REQUIRED ACTIONS:
**1)** Check statements (a), (b) and (c) against the page on the second BM25 A/B test. For each, write yes if it agrees or no if it does not, and quote the exact words that decide it.
(a) BM25 is a method for scoring queries.
(b) Korean is one of the wikis listed for the test.
(c) Change 315250 was merged by DCausse.
**2)** Using the page on the second BM25 A/B test, answer these short questions.
(a) Which language does the code "th" stand for?
(b) On what date was the task created?
(c) Who uploaded the related patch set for Change 315250?

PAGE TEXT:
----

Page MenuHomePhabricator

Second BM25 A/B test (ja, zh, th)
Closed, ResolvedPublic

Description

We've been hard at work preparing a new query scoring method: BM25.

Now, let's run another test with the user satisfaction schema to see if it has any effect on user behavior for the following wikis:

  • ja (Japanese)
  • zh (Chinese)
  • th (Thai)

Event Timeline

debt created this task.Oct 5 2016, 7:12 PM
Restricted Application added a subscriber: Aklapper. · View Herald TranscriptOct 5 2016, 7:12 PM

Change 315250 had a related patch set uploaded (by DCausse):
[cirrus] switch cirrus BM25 A/B test config to ja, zh, th

https://gerrit.wikimedia.org/r/315250

Change 315250 merged by jenkins-bot:
[cirrus] switch cirrus BM25 A/B test config to ja, zh, th

https://gerrit.wikimedia.org/r/315250

Has it deployed or will it be deployed on the earliest train next week?

----

RECORDS SUPPLIED:
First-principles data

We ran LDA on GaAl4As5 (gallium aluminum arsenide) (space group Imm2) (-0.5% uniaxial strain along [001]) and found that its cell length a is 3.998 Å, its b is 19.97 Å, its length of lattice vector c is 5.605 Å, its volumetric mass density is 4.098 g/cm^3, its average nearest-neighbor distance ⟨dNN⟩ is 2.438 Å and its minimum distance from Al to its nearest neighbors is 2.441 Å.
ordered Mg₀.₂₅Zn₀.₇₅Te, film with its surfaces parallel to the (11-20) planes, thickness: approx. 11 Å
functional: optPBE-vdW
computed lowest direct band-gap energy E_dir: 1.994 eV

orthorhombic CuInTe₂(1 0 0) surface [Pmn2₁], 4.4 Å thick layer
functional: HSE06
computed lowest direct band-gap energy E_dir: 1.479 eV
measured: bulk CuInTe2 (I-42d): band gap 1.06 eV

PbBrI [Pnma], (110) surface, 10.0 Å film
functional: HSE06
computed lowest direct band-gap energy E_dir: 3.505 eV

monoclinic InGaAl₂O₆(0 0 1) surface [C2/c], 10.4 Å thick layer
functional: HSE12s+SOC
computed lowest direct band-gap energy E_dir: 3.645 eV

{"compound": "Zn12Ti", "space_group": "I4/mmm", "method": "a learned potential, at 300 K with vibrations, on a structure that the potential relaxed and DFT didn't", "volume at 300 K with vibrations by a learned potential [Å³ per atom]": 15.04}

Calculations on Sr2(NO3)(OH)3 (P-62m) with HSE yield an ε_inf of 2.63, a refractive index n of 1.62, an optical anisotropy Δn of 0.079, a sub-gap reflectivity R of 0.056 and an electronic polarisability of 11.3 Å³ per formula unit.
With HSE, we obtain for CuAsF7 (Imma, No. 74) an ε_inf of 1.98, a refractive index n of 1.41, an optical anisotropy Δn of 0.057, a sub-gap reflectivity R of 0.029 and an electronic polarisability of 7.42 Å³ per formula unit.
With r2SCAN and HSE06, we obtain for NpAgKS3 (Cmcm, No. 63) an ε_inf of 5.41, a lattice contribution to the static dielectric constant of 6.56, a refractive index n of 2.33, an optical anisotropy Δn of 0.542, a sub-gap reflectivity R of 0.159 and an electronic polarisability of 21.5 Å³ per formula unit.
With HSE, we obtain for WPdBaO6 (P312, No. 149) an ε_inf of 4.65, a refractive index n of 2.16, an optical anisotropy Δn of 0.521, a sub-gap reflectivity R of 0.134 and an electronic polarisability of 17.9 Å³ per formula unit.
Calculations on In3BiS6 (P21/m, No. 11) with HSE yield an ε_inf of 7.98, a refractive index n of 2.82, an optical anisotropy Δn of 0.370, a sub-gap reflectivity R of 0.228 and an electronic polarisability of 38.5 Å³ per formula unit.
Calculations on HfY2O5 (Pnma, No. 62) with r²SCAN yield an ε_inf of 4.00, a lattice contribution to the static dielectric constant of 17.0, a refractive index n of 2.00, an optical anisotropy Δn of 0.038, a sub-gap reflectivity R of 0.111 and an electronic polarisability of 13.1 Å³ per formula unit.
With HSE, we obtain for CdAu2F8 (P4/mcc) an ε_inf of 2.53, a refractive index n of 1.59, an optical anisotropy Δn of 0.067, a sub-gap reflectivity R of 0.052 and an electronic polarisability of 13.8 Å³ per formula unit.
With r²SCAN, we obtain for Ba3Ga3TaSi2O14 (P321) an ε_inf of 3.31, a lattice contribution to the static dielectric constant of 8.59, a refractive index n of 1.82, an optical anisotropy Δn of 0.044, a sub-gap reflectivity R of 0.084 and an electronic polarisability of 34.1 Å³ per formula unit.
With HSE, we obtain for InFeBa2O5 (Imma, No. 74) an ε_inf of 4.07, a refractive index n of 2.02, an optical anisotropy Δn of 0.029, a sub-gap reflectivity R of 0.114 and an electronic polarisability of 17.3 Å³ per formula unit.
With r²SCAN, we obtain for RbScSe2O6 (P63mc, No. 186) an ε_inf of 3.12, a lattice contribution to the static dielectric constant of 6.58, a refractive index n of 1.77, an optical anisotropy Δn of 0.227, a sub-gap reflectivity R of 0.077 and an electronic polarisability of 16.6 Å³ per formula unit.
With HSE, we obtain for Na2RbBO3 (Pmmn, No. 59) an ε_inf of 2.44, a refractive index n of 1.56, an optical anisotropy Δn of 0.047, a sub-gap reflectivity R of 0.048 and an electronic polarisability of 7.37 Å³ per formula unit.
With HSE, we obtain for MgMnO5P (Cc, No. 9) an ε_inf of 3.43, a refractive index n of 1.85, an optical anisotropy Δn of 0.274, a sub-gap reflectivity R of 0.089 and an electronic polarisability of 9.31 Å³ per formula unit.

----

ANSWER SET:
**1)**
(a) Yes: "a new query scoring method: BM25"
(b) No: "ja (Japanese)", "zh (Chinese)", "th (Thai)"
(c) No: "Change 315250 merged by jenkins-bot"

**2)**
(a) Thai
(b) Oct 5 2016
(c) DCausse